**Your assignment**
All of the data is to be repeated verbatim.

*** Opening of Provided material ***

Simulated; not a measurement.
{"formula": "Ca3Ni3In", "space_group": "Cmcm", "property": "Bader charges", "method": {"name": "r²SCAN, with Bader's analysis of the density", "program": "our DFT code", "known_error": "In our tests on over 100 crystals, our DFT code's and VASP's mean charges of an element differed by 0.01 e in the median, and by about 0.3 e at most, in perchlorates, where our DFT code's match a calculation with all the electrons."}, "notes": ["Sites are numbered by element in the order of the structure's list, and are given only where an element's atoms differ by 0.05 e or more.", "A Bader charge is not an oxidation state: in a salt it's usually smaller, and in an alloy it also counts how the atoms share the space.", "Our own script averages the atoms' charges, and gives any maximum of the density on a bond between two like atoms of a non-metal or metalloid to those atoms.", "Electrons between the atoms, as in an electride, count as an atom's unless the density has a maximum there."], "values": {"mean_charges_e": {"Ca": 1.29, "Ni": -1.11, "In": -0.54}, "charges_of_unlike_sites_e": {"Ni1": -1.33, "Ni2": -1.0}, "mean_basin_volumes_Å3": {"Ca": 15.1, "Ni": 24.6, "In": 28.4}}, "structure": {"cell": {"a": 4.265, "b": 10.434, "c": 13.269}, "sites": [["Ca", "4c", 0, 0.0002, 0.25], ["Ca", "8f", 0, 0.2857, 0.107], ["Ni", "4c", 0, 0.6844, 0.25], ["Ni", "8f", 0, 0.4218, 0.5951], ["In", "4a", 0, 0, 0]], "relaxed_in": "r²SCAN", "starting_structure": "a calculated one from the Alexandria database"}, "ground_state": {"method": "r²SCAN", "program": "our DFT code", "energy_above_hull_meV_per_atom": 57, "magnetic_order": "none"}, "run_times": {"this_property": ["Our DFT code, r²SCAN single point with Bader charges (14 atoms, 324 k-points): 21 s on 16 vCPUs (AMD EPYC)."]}}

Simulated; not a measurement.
{"formula": "Y2Au3In", "space_group": "Fmmm", "property": "plasma frequency and Fermi velocity", "method": {"name": "r²SCAN", "program": "The DFT code and BoltzTraP2 26.3.1", "known_error": "In our tests on 28 metals, its plasma frequencies missed the measured ones by 13% in the median and were mostly too high, most of all in the magnets Fe and FeSn, at 1.7 and 2.6 times the measured."}, "notes": ["The sums over the Fermi surface are at 300 K, without spin–orbit coupling. The plasma frequency is Drude's, unscreened. All electrons are taken to have one mean free path λ, which isn't calculated. Correlations that make electrons heavier are left out."], "caution": "Some of these results are doubtful; see the notes after them.", "values": {"plasma_frequency_eV": 4.38, "rms_fermi_velocity_1e5_m_per_s": 5.73, "resistivity_times_mean_free_path_1e-16_ohm_m2": 16.2, "lowest_plasma_frequency_eV": 3.95, "highest_plasma_frequency_eV": 4.97, "resistivity_times_mean_free_path_along_best_axis_1e-16_ohm_m2": 12.1, "resistivity_times_mean_free_path_along_worst_axis_1e-16_ohm_m2": 19.6}, "structure": {"cell": {"a": 6.82, "b": 9.461, "c": 16.415}, "sites": [["Y", "8f", 0.25, 0.25, 0.25], ["Y", "8g", 0.2421, 0, 0], ["Au", "8i", 0, 0, 0.168], ["Au", "16m", 0, 0.2476, 0.4163], ["In", "8i", 0, 0, 0.334]], "relaxed_in": "r²SCAN", "starting_structure": "a guess, made by putting other elements into a known structure and scaling its cell"}, "ground_state": {"method": "r²SCAN", "program": "dft", "energy_above_hull_meV_per_atom": 92, "magnetic_order": "none"}, "notes_on_the_results": {"notes": ["The plasma frequency is 4.97 eV along a, 4.15 along c and 3.95 along b, with a root mean square of 4.38. On their own k-mesh, these sums have 0.49 states per eV and atom at the Fermi level.", "The resistivity times λ is 12.1 × 10⁻¹⁶ Ω m² along a, 19.4 along c and 19.6 along b, with a harmonic mean of 16.2.", "A check of the slopes at some points suggests that the interpolation makes the plasma frequency about 4% too low."]}, "run_times": {"this_property": ["r²SCAN single point with band energies, 35 runs (12 atoms, 189 k-points): from 11 s (bands at 147 k-points) to 2.1 min (bands at 1,009 k-points) on 16 vCPUs, summing to 27 min.", "BoltzTraP2, band interpolation and Boltzmann transport, 5 runs (12 atoms, 8 bands): from 8 s (66 irreducible k-points) to 68 s (2,526 irreducible k-points) on 4 vCPUs (AMD EPYC), summing to 2.0 min.", "BoltzTraP2, band interpolation and Boltzmann transport, 2 runs (12 atoms, 8 bands): 3.7 min (7,145 irreducible k-points) and 15 min (15,136 irreducible k-points) on 32 vCPUs (AMD EPYC).", "Together these used 17 vCPU-hours."]}}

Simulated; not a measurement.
{"formula": "CaPd2Pt", "space_group": "R-3m", "property": "plasma frequency and Fermi velocity", "method": {"name": "r²SCAN", "program": "The DFT code and BoltzTraP2 26.3.1", "known_error": "In our tests on 28 metals, its plasma frequencies missed the measured ones by 13% in the median and were mostly too high, most of all in the magnets Fe and FeSn, at 1.7 and 2.6 times the measured."}, "notes": ["BoltzTraP2 interpolated the bands from 663 irreducible k-points. The sums over the Fermi surface are at 300 K, without spin–orbit coupling. The plasma frequency is Drude's, unscreened. All electrons are taken to have one mean free path λ, which isn't calculated. Correlations that make electrons heavier are left out."], "structure": {"cell": {"a": 5.36, "c": 26.46}, "sites": [["Ca", "3a", 0, 0, 0], ["Ca", "6c", 0, 0, 0.1403], ["Pd", "18h", 0.1656, 0.8344, 0.2491], ["Pt", "3b", 0, 0, 0.5], ["Pt", "6c", 0, 0, 0.3323]], "relaxed_in": "r²SCAN", "starting_structure": "a calculated one from the Open Quantum Materials Database"}, "values": {"plasma_frequency_eV": 3.2, "rms_fermi_velocity_1e5_m_per_s": 3.25, "resistivity_times_mean_free_path_1e-16_ohm_m2": 17.5, "lowest_plasma_frequency_eV": 2.87, "highest_plasma_frequency_eV": 3.35, "resistivity_times_mean_free_path_along_best_axis_1e-16_ohm_m2": 15.8, "resistivity_times_mean_free_path_along_worst_axis_1e-16_ohm_m2": 22.2}, "ground_state": {"method": "r²SCAN", "program": "dft", "energy_above_hull_meV_per_atom": 57, "magnetic_order": "none"}, "notes_on_the_results": {"notes": ["The plasma frequency is 3.35 eV in the ab plane and 2.87 along c, with a root mean square of 3.20. On their own k-mesh, these sums have 0.68 states per eV and atom at the Fermi level.", "The resistivity times λ is 15.8 × 10⁻¹⁶ Ω m² in the ab plane and 22.2 along c, with a harmonic mean of 17.5."]}, "run_times": {"this_property": ["r²SCAN single point with band energies (12 atoms, 242 k-points, bands at 48 k-points): 41 s on 4 vCPUs (Intel Xeon).", "r²SCAN single point with band energies, 6 runs (12 atoms, 242 k-points): from 16 s (bands at 98 k-points) to 67 s (bands at 320 k-points) on 16 vCPUs (Intel Xeon), summing to 4.4 min.", "BoltzTraP2, band interpolation and Boltzmann transport, 4 runs (12 atoms, 8 bands): from 5 s (48 irreducible k-points) to 9 s (663 irreducible k-points) on 4 vCPUs (AMD EPYC), summing to 27 s.", "Together these used 74 vCPU-minutes."]}}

*** Close of Provided material ***

**Exercise output**
Simulated; not a measurement.
{"formula": "Ca3Ni3In", "space_group": "Cmcm", "property": "Bader charges", "method": {"name": "r²SCAN, with Bader's analysis of the density", "program": "our DFT code", "known_error": "In our tests on over 100 crystals, our DFT code's and VASP's mean charges of an element differed by 0.01 e in the median, and by about 0.3 e at most, in perchlorates, where our DFT code's match a calculation with all the electrons."}, "notes": ["Sites are numbered by element in the order of the structure's list, and are given only where an element's atoms differ by 0.05 e or more.", "A Bader charge is not an oxidation state: in a salt it's usually smaller, and in an alloy it also counts how the atoms share the space.", "Our own script averages the atoms' charges, and gives any maximum of the density on a bond between two like atoms of a non-metal or metalloid to those atoms.", "Electrons between the atoms, as in an electride, count as an atom's unless the density has a maximum there."], "values": {"mean_charges_e": {"Ca": 1.29, "Ni": -1.11, "In": -0.54}, "charges_of_unlike_sites_e": {"Ni1": -1.33, "Ni2": -1.0}, "mean_basin_volumes_Å3": {"Ca": 15.1, "Ni": 24.6, "In": 28.4}}, "structure": {"cell": {"a": 4.265, "b": 10.434, "c": 13.269}, "sites": [["Ca", "4c", 0, 0.0002, 0.25], ["Ca", "8f", 0, 0.2857, 0.107], ["Ni", "4c", 0, 0.6844, 0.25], ["Ni", "8f", 0, 0.4218, 0.5951], ["In", "4a", 0, 0, 0]], "relaxed_in": "r²SCAN", "starting_structure": "a calculated one from the Alexandria database"}, "ground_state": {"method": "r²SCAN", "program": "our DFT code", "energy_above_hull_meV_per_atom": 57, "magnetic_order": "none"}, "run_times": {"this_property": ["Our DFT code, r²SCAN single point with Bader charges (14 atoms, 324 k-points): 21 s on 16 vCPUs (AMD EPYC)."]}}

Simulated; not a measurement.
{"formula": "Y2Au3In", "space_group": "Fmmm", "property": "plasma frequency and Fermi velocity", "method": {"name": "r²SCAN", "program": "The DFT code and BoltzTraP2 26.3.1", "known_error": "In our tests on 28 metals, its plasma frequencies missed the measured ones by 13% in the median and were mostly too high, most of all in the magnets Fe and FeSn, at 1.7 and 2.6 times the measured."}, "notes": ["The sums over the Fermi surface are at 300 K, without spin–orbit coupling. The plasma frequency is Drude's, unscreened. All electrons are taken to have one mean free path λ, which isn't calculated. Correlations that make electrons heavier are left out."], "caution": "Some of these results are doubtful; see the notes after them.", "values": {"plasma_frequency_eV": 4.38, "rms_fermi_velocity_1e5_m_per_s": 5.73, "resistivity_times_mean_free_path_1e-16_ohm_m2": 16.2, "lowest_plasma_frequency_eV": 3.95, "highest_plasma_frequency_eV": 4.97, "resistivity_times_mean_free_path_along_best_axis_1e-16_ohm_m2": 12.1, "resistivity_times_mean_free_path_along_worst_axis_1e-16_ohm_m2": 19.6}, "structure": {"cell": {"a": 6.82, "b": 9.461, "c": 16.415}, "sites": [["Y", "8f", 0.25, 0.25, 0.25], ["Y", "8g", 0.2421, 0, 0], ["Au", "8i", 0, 0, 0.168], ["Au", "16m", 0, 0.2476, 0.4163], ["In", "8i", 0, 0, 0.334]], "relaxed_in": "r²SCAN", "starting_structure": "a guess, made by putting other elements into a known structure and scaling its cell"}, "ground_state": {"method": "r²SCAN", "program": "dft", "energy_above_hull_meV_per_atom": 92, "magnetic_order": "none"}, "notes_on_the_results": {"notes": ["The plasma frequency is 4.97 eV along a, 4.15 along c and 3.95 along b, with a root mean square of 4.38. On their own k-mesh, these sums have 0.49 states per eV and atom at the Fermi level.", "The resistivity times λ is 12.1 × 10⁻¹⁶ Ω m² along a, 19.4 along c and 19.6 along b, with a harmonic mean of 16.2.", "A check of the slopes at some points suggests that the interpolation makes the plasma frequency about 4% too low."]}, "run_times": {"this_property": ["r²SCAN single point with band energies, 35 runs (12 atoms, 189 k-points): from 11 s (bands at 147 k-points) to 2.1 min (bands at 1,009 k-points) on 16 vCPUs, summing to 27 min.", "BoltzTraP2, band interpolation and Boltzmann transport, 5 runs (12 atoms, 8 bands): from 8 s (66 irreducible k-points) to 68 s (2,526 irreducible k-points) on 4 vCPUs (AMD EPYC), summing to 2.0 min.", "BoltzTraP2, band interpolation and Boltzmann transport, 2 runs (12 atoms, 8 bands): 3.7 min (7,145 irreducible k-points) and 15 min (15,136 irreducible k-points) on 32 vCPUs (AMD EPYC).", "Together these used 17 vCPU-hours."]}}

Simulated; not a measurement.
{"formula": "CaPd2Pt", "space_group": "R-3m", "property": "plasma frequency and Fermi velocity", "method": {"name": "r²SCAN", "program": "The DFT code and BoltzTraP2 26.3.1", "known_error": "In our tests on 28 metals, its plasma frequencies missed the measured ones by 13% in the median and were mostly too high, most of all in the magnets Fe and FeSn, at 1.7 and 2.6 times the measured."}, "notes": ["BoltzTraP2 interpolated the bands from 663 irreducible k-points. The sums over the Fermi surface are at 300 K, without spin–orbit coupling. The plasma frequency is Drude's, unscreened. All electrons are taken to have one mean free path λ, which isn't calculated. Correlations that make electrons heavier are left out."], "structure": {"cell": {"a": 5.36, "c": 26.46}, "sites": [["Ca", "3a", 0, 0, 0], ["Ca", "6c", 0, 0, 0.1403], ["Pd", "18h", 0.1656, 0.8344, 0.2491], ["Pt", "3b", 0, 0, 0.5], ["Pt", "6c", 0, 0, 0.3323]], "relaxed_in": "r²SCAN", "starting_structure": "a calculated one from the Open Quantum Materials Database"}, "values": {"plasma_frequency_eV": 3.2, "rms_fermi_velocity_1e5_m_per_s": 3.25, "resistivity_times_mean_free_path_1e-16_ohm_m2": 17.5, "lowest_plasma_frequency_eV": 2.87, "highest_plasma_frequency_eV": 3.35, "resistivity_times_mean_free_path_along_best_axis_1e-16_ohm_m2": 15.8, "resistivity_times_mean_free_path_along_worst_axis_1e-16_ohm_m2": 22.2}, "ground_state": {"method": "r²SCAN", "program": "dft", "energy_above_hull_meV_per_atom": 57, "magnetic_order": "none"}, "notes_on_the_results": {"notes": ["The plasma frequency is 3.35 eV in the ab plane and 2.87 along c, with a root mean square of 3.20. On their own k-mesh, these sums have 0.68 states per eV and atom at the Fermi level.", "The resistivity times λ is 15.8 × 10⁻¹⁶ Ω m² in the ab plane and 22.2 along c, with a harmonic mean of 17.5."]}, "run_times": {"this_property": ["r²SCAN single point with band energies (12 atoms, 242 k-points, bands at 48 k-points): 41 s on 4 vCPUs (Intel Xeon).", "r²SCAN single point with band energies, 6 runs (12 atoms, 242 k-points): from 16 s (bands at 98 k-points) to 67 s (bands at 320 k-points) on 16 vCPUs (Intel Xeon), summing to 4.4 min.", "BoltzTraP2, band interpolation and Boltzmann transport, 4 runs (12 atoms, 8 bands): from 5 s (48 irreducible k-points) to 9 s (663 irreducible k-points) on 4 vCPUs (AMD EPYC), summing to 27 s.", "Together these used 74 vCPU-minutes."]}}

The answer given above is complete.